I know now I should have made more provisions, I should have made it possible to look outside, or hear outside without leaving my shelter, but it seemed too dangerous at the time.  Now, I'm as good and blind and deaf, I hear only my own breath, see only this small room.

No matter.  The worst must be over and here I am, alive.  Because when others doubted, I prepared.  I shouldn't feel sorry for myself, I may be the founder of a new civilization on Earth - one day.

I need sleep, it has eluded me too long.  Tomorrow is the second day after the end of days.  Perhaps it will be the first day of the beginning of my world?

End of the World Diary

Bearded Man's log. Earthdate, 0. In my End of the World bunker, terrible silence overwhelms me. I dare not look outside and see the means of the end for the hellfires may be too strong and burn my flesh.

I fear my stockpile of beans and water may not hold me through the worst of it. 10 year's supply, but already I hunger. Is anyone else still alive, or was I just lucky? Is it luck to be the only one left, alive but my sanity slowly dying by the day? Only time will tell.

It must still be dark outside, I dare not wonder what the light will bring, for I cannot venture out to see it. Perhaps not all will be lost, I have only hope and yet it may be my hope that betrays me to the bitter ruin of madness.

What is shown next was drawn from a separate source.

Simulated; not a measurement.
{"formula": "AcSF", "space_group": "P4/nmm", "property": "electric field gradients and quadrupole couplings", "method": {"name": "r²SCAN", "program": "dft", "known_error": "In our tests on 74 crystals, 83 quadrupole couplings of various elements lay typically 10% from the measured ones, and within 25% four times in five, though small ones can be far off."}, "notes": ["The gradients are for atoms at rest. Vzz is the tensor's principal value of largest size. A coupling is the size of eQVzz/h, for the isotope's tabulated quadrupole moment Q (Stone, IAEA, INDC(NDS)-0833, 2021).", "We haven't compared a gradient at Ac with measurement, so the known error doesn't cover it.", "The values leave out spin–orbit coupling.", "The remaining notes are on the crystal's structure and ground state.", "The gap in r²SCAN is typically 20 to 30% too narrow, by our tests."], "structure": {"origin_choice": 2, "cell": {"a": 4.218, "c": 7.1}, "sites": [["Ac", "2c", 0.25, 0.25, 0.2299], ["S", "2c", 0.25, 0.25, 0.6566], ["F", "2a", 0.75, 0.25, 0]], "relaxed_in": "r²SCAN", "starting_structure": "a guess, made by putting other elements into another crystal's structure, and relaxing or resizing it with learned potentials"}, "values": {"sites": {"Ac": {"Vzz_1e21_V_per_m2": 3.63, "asymmetry": 0.0}, "S": {"Vzz_1e21_V_per_m2": -2.01, "asymmetry": 0.0, "Vzz_axis": "along c (towards a neighbouring Ac)", "isotope": "33S", "quadrupole_coupling_size_MHz": 3.38, "highest_NQR_line_MHz": 1.69}, "F": {"Vzz_1e21_V_per_m2": 0.46, "asymmetry": 0.0}}}, "ground_state": {"method": "r²SCAN", "program": "dft", "energy_above_hull_meV_per_atom": 0, "magnetic_order": "none"}, "notes_on_the_results": {"notes": ["By Löwdin's projections, S's p orbital along the axis of Vzz holds 1.58 electrons, and the two across it 1.54 each on average. These counts move charge from anions to cations, so they compare only between sites with like neighbours, and to about 0.03 electron. In our tests an imbalance of under 0.2 electron followed the gradient poorly."]}, "run_times": {"this_property": ["r²SCAN single point with electric field gradients (6 atoms, 294 k-points): 15 s on 4 vCPUs (Intel Xeon).", "r²SCAN single point (6 atoms, 294 k-points): 20 s on 4 vCPUs (Intel Xeon).", "Together these used 2.3 vCPU-minutes."]}}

Perhaps sleep will offer some relief for now, but I expect only nightmares. When I close my eyes I see only death and horror. Time passes, it is inevitable. Sooner or later the truth will be manifest even down here and I will know my fate. If I am still myself enough to see it...

Wednesday, 5 December 2012

Growing a Beard

So I've decided to grow a beard.  This is because I am awesome and all awesome people ever have had beards.
Witness:
Chuck Norris!

This Guy!

Lindsey Stirling!


The question that lurks in my mind is what comes first, the beard or the awesome?  Chuck Norris was born with a beard, the other guy is an enigma, which leaves Lindsey Stirling.  I've seen images of her without a beard before, but I'm pretty sure they've all been Photoshopped because beards aren't considered very feminine.  Either that or she has an ethereal beard of the spirit realm that manifests through will alone and only to those worthy of seeing it.  And no, I don't know why there are two overlapping mustaches above her right eye...

Based on the fact that polar bears are only in the North Pole, I posit that "beard" and "awesome" are in fact one and the same and that neither beget the other.  One can thereby rationally conclude that anyone who is awesome must also have a beard and that if one hasn't a beard than one is not awesome.  As such while it is ostensibly true that I have not had a beard it must in fact be a fallacy and indeed I have actually always had a beard, though it has not been made manifest in the physical universe.

It is possibly the manifestation of my beard in this mortal realm will also signify the coming apocalypse of 2012, or perhaps instigate it.  This would be unfortunate, but is a risk I am willing to take.

If there is a plague of locusts descending o'er the laannddd shortly, I apologise.

Now if you'll excuse me for a moment... I have to grow a beard.
Penny Arcade!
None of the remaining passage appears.